The alleged incapacitated persons (AIPs) were represented by their longtime estate planning counsel in the April 2022 resignation of Michael E. as trustee for certain of their grandchildren’s trusts and ratification of the designation of two of their children, Susan E. and Ronald E., as successor trustees that resulted in the decanting of numerous trusts in December 2022. However, that attorney and the attorneys representing the cross-petitioners and respondent in this matter worked so closely together that the line between them was blurred. The court evaluator’s investigation revealed that confidential estate planning information was shared with cross-petitioners’ counsel and that GF drafted Designations and Resignations of Trustees signed by the AIPs. On May 30, 2023, after a scrivener’s error was detected in the papers months after the AIPs signed, a GF attorney endeavored to meet with the AIPs at their home, alone, to deliver corrected resignation documents and possibly have them re-executed. Although the meeting did not take place, as upon arrival to the AIPs’ home the GF attorney was informed that the AIPs were not available, the fact that a GF attorney planned to meet with the AIPs without their counsel present favors disqualification. Significantly, the guardianship proceedings were commenced approximately one day later.

In addition, on May 15 and July 13, 2023, a GF attorney signed and filed two stipulations to extend time to answer as “Attorneys for Defendant” in a Supreme Court action commenced on May 3, 2023, in which Michael E. was named as a defendant in his capacity as trustee for one of the trusts (since voluntarily discontinued on July 27, 2023, after the commencement of these guardianship proceedings). At the time the stipulations were signed, Michael E., though perhaps incorrectly [*2] named as he was no longer trustee of that trust, was the only specifically identified defendant named in the case.

While the existence of a clear attorney-client relationship was not established between the AIPs and counsel for the cross-petitioners and respondent ( see HSBC Bank USA, N.A. v Santos , 185 AD3d 475 , 477 [1st Dept 2020]), Supreme Court correctly found disqualification appropriate under rule 3.7 (a) of the Rules of Professional Conduct (22 NYCRR 1200.0). Rules of Professional Conduct (22 NYCRR 1200.0) rule 3.7 (a) provides that an attorney may not act as an advocate in a matter where they are “likely to be a witness on a significant issue of fact” unless “the testimony relates solely to an uncontested issue,” “disqualification of the lawyer would work substantial hardship on the client,” “the testimony will relate solely to a matter of formality, and there is no reason to believe that substantial evidence will be offered in opposition to the testimony,” or “the testimony is authorized by the tribunal” (Rules of Prof Conduct [22 NYCRR 1200.0] rule 3.7 [a] [1], [3]-[5]). Under rule 3.7 (b) of the Rules of Professional Conduct (22 NYCRR 1200.0), an attorney also may not act as an advocate before a tribunal if another attorney “in the lawyer’s firm is likely to be called as a witness on a significant issue other than on behalf of the client, and it is apparent that the testimony may be prejudicial to the client” or “the lawyer is precluded from doing so by rule 1.7 or rule 1.9” (Rules of Prof Conduct [22 NYCRR 1200.0] rule 3.7 [b] [1], [2]).

· · · ·

→ List of tasks:
a) According to the court decision on attorney disqualification, on what date was the Supreme Court action naming Michael E. as a defendant commenced?
b) Check each statement against the court decision on attorney disqualification. Answer yes if it agrees and no if it does not, and quote the deciding words for each. (i) The GF attorney's planned meeting at the AIPs' home took place. (ii) Numerous trusts were decanted in December 2022. (iii) A clear attorney-client relationship was established between the AIPs and counsel for the cross-petitioners and respondent.

· · · ·

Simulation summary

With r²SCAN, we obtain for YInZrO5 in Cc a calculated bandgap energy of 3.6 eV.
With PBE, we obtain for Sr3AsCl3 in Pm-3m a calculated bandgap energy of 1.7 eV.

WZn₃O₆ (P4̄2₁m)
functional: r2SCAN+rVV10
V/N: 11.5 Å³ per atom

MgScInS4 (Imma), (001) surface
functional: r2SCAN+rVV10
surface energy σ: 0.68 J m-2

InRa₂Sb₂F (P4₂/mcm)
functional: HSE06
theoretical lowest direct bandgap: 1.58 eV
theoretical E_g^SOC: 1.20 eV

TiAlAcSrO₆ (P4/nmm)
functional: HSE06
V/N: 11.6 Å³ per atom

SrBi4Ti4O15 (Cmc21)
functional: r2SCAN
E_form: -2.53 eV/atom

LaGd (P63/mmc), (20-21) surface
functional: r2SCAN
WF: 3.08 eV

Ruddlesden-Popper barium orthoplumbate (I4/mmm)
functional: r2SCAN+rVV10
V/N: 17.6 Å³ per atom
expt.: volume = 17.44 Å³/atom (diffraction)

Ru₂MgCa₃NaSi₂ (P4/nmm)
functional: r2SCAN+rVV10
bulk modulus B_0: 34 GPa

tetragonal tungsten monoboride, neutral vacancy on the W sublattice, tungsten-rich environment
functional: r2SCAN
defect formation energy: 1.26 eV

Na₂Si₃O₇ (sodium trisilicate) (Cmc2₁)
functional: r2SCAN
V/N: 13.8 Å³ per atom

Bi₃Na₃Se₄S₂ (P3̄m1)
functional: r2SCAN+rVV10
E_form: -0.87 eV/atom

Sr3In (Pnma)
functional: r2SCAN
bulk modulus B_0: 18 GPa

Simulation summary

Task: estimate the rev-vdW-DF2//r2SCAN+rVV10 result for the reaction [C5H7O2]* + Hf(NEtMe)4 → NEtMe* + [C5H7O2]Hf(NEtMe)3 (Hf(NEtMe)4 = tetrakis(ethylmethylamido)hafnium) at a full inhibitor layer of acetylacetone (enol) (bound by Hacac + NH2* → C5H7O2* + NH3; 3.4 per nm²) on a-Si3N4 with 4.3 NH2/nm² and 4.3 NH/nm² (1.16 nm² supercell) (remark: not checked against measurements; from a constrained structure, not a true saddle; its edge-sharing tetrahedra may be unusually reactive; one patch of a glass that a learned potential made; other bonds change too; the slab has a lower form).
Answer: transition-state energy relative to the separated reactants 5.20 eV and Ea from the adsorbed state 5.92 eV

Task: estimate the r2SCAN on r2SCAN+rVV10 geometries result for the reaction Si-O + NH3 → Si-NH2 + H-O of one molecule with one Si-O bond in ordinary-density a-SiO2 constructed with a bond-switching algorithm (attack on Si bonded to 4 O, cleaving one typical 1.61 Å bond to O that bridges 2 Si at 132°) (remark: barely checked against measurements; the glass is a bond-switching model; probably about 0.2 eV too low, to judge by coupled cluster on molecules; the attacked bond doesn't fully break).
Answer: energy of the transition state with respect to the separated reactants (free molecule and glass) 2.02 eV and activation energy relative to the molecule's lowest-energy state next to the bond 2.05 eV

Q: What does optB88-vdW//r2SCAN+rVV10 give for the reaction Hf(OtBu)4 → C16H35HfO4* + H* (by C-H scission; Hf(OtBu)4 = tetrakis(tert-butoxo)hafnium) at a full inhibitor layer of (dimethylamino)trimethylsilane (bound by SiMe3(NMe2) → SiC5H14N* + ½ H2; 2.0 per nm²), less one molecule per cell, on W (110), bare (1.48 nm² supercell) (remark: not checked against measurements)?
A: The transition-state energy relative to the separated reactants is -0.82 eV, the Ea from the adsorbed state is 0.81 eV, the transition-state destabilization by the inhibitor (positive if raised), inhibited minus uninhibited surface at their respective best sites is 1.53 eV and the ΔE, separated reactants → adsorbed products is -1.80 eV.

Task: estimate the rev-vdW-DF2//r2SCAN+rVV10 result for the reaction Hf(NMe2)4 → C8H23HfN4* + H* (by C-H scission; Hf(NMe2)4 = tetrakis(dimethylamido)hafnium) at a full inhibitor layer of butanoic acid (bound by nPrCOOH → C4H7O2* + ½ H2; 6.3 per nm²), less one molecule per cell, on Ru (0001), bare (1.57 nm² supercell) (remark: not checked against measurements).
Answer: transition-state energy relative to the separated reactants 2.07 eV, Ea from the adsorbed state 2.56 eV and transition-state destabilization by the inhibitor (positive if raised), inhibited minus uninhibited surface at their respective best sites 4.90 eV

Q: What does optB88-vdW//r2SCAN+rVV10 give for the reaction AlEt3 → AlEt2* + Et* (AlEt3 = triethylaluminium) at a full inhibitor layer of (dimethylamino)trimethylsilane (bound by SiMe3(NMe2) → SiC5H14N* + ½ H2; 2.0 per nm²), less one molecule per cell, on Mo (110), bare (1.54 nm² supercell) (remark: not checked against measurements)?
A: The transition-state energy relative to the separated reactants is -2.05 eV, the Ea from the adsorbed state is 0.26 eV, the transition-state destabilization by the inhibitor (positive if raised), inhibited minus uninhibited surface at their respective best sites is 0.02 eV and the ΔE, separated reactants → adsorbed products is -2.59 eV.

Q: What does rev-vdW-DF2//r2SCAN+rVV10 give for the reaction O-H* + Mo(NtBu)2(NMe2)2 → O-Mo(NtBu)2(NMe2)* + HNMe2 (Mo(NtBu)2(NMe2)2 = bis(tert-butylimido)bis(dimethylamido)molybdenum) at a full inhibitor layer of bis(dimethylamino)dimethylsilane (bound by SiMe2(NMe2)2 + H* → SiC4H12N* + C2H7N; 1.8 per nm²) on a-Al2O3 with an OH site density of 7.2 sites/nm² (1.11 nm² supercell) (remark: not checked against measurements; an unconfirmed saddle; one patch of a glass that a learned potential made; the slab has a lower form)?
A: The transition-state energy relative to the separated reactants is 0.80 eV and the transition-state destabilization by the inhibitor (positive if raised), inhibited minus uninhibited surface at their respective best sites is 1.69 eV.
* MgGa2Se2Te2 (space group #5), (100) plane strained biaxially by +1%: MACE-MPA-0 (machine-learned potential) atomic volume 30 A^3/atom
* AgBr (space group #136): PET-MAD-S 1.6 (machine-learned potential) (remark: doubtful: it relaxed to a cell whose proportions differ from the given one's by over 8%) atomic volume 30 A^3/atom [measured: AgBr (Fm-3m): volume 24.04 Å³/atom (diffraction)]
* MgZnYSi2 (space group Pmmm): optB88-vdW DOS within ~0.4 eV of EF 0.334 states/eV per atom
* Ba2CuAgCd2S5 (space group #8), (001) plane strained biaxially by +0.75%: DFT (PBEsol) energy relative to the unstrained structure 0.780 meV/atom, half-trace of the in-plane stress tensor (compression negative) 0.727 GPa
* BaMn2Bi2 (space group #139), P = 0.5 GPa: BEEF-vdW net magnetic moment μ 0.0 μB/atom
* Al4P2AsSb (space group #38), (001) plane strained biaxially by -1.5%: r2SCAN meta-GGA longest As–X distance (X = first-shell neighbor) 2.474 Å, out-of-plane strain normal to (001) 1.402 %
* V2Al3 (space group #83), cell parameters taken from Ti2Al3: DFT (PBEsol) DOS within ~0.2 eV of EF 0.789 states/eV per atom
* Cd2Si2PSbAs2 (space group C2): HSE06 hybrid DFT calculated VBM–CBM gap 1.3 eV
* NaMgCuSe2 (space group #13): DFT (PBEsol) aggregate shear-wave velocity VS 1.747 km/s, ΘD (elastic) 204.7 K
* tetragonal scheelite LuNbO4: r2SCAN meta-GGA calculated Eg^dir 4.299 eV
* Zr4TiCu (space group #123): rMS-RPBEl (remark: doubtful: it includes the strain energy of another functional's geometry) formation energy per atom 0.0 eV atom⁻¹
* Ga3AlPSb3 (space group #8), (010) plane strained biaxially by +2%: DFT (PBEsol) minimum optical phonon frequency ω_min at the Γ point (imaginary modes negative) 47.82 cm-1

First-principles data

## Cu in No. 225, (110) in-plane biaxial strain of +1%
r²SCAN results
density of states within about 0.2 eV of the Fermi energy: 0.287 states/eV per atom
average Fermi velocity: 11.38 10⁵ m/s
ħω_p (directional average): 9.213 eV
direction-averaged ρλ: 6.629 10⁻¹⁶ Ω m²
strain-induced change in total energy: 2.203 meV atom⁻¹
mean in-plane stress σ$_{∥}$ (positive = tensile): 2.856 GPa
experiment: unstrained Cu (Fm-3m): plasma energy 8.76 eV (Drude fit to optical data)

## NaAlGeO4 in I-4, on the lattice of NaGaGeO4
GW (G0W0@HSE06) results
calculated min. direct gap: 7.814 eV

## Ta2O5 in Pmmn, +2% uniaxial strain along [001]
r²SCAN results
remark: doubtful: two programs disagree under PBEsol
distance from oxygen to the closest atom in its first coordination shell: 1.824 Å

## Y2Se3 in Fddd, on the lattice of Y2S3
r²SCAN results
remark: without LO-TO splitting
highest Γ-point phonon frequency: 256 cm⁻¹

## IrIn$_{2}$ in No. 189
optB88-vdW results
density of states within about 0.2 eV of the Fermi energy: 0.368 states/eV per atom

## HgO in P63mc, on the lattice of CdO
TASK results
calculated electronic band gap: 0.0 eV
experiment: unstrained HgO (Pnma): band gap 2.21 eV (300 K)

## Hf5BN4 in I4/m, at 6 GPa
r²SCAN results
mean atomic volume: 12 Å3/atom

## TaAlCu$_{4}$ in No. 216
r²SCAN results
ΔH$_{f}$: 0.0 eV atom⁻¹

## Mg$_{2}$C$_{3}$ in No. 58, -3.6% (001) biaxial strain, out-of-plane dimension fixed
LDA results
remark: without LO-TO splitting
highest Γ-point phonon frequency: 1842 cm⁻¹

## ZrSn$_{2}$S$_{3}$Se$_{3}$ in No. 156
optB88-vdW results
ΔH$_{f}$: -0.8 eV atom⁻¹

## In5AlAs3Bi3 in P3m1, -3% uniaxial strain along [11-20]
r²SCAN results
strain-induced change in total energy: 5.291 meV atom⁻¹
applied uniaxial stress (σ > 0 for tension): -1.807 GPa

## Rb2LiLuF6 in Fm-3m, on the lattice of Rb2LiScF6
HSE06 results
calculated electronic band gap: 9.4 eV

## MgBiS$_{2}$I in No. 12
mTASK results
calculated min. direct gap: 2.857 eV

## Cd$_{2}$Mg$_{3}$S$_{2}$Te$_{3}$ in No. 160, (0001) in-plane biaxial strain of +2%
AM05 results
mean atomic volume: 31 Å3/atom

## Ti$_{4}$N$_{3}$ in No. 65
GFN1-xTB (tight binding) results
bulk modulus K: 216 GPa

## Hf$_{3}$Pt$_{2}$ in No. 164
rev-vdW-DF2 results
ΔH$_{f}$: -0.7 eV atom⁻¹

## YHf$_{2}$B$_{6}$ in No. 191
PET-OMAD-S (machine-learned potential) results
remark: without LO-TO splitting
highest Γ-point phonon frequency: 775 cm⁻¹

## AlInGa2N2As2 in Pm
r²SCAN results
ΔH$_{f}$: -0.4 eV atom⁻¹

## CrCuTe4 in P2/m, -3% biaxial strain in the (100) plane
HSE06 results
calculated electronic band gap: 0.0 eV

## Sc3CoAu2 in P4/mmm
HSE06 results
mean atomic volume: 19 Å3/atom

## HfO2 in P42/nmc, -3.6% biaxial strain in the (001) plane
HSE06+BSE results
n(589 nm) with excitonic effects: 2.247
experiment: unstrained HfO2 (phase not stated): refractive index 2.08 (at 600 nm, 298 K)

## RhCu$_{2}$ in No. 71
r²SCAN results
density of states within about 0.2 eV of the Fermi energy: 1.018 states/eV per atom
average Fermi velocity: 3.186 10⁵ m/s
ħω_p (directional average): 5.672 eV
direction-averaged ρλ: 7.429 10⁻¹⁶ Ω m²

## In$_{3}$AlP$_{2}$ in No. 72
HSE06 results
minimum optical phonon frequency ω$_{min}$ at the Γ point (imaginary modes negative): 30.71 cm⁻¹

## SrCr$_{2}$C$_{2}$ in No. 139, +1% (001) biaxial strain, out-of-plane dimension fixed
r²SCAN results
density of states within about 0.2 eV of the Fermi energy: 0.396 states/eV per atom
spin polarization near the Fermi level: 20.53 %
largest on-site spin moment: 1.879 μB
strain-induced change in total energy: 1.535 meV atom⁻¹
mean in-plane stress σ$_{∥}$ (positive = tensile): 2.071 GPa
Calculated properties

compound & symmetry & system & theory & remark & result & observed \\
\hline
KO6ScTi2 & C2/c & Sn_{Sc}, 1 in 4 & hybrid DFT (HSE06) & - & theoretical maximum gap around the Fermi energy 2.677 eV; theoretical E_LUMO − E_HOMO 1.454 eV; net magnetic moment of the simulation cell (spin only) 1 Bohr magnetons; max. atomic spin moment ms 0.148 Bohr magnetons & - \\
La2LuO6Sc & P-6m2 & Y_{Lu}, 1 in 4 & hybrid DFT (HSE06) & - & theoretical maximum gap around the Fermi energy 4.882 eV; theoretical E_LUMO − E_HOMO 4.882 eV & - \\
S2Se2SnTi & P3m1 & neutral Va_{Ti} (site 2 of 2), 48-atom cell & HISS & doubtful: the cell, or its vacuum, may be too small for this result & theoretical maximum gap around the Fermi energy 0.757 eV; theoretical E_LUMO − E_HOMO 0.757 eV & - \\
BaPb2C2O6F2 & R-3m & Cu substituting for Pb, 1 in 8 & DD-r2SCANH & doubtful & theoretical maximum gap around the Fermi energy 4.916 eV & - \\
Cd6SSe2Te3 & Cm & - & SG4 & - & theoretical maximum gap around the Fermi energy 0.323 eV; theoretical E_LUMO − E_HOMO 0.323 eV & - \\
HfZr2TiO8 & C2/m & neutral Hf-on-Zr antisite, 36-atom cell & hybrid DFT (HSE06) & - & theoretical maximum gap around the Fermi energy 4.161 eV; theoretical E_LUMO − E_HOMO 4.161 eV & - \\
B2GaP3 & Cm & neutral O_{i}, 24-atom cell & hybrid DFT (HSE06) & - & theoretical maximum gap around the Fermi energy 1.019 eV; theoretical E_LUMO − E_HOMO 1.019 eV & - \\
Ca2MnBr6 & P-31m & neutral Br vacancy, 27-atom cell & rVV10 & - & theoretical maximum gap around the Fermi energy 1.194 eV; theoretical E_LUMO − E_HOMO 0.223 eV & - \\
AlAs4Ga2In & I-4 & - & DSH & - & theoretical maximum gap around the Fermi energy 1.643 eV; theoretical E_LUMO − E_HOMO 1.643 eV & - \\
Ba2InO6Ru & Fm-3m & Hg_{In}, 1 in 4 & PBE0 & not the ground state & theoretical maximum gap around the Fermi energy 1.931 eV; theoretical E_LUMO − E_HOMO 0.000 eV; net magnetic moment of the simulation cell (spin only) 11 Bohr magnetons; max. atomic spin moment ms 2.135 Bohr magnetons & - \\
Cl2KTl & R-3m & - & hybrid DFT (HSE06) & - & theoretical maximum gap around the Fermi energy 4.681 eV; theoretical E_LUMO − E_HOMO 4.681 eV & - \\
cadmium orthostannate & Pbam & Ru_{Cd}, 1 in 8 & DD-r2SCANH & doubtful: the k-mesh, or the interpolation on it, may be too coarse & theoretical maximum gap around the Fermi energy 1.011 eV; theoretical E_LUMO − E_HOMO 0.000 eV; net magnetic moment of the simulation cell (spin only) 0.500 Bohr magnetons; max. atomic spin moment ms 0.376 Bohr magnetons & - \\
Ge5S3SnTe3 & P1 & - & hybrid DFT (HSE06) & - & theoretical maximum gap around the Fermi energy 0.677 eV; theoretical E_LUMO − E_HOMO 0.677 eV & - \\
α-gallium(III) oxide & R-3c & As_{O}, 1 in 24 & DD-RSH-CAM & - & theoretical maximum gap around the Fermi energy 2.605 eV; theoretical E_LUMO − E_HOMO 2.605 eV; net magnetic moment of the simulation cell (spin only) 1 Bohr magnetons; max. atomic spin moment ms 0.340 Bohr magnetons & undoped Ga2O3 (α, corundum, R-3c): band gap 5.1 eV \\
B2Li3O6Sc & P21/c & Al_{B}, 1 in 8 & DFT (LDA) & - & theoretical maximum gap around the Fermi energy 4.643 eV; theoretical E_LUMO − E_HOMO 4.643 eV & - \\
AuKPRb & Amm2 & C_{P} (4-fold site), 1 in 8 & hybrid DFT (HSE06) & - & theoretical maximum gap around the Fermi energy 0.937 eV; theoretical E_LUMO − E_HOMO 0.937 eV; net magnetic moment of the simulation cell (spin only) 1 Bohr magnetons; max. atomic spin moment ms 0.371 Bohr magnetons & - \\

· · · ·

→ Exercise solutions:
a) May 3, 2023

b) (i) No: "the meeting did not take place". (ii) Yes: "the decanting of numerous trusts in December 2022". (iii) No: "the existence of a clear attorney-client relationship was not established between the AIPs and counsel for the cross-petitioners and respondent".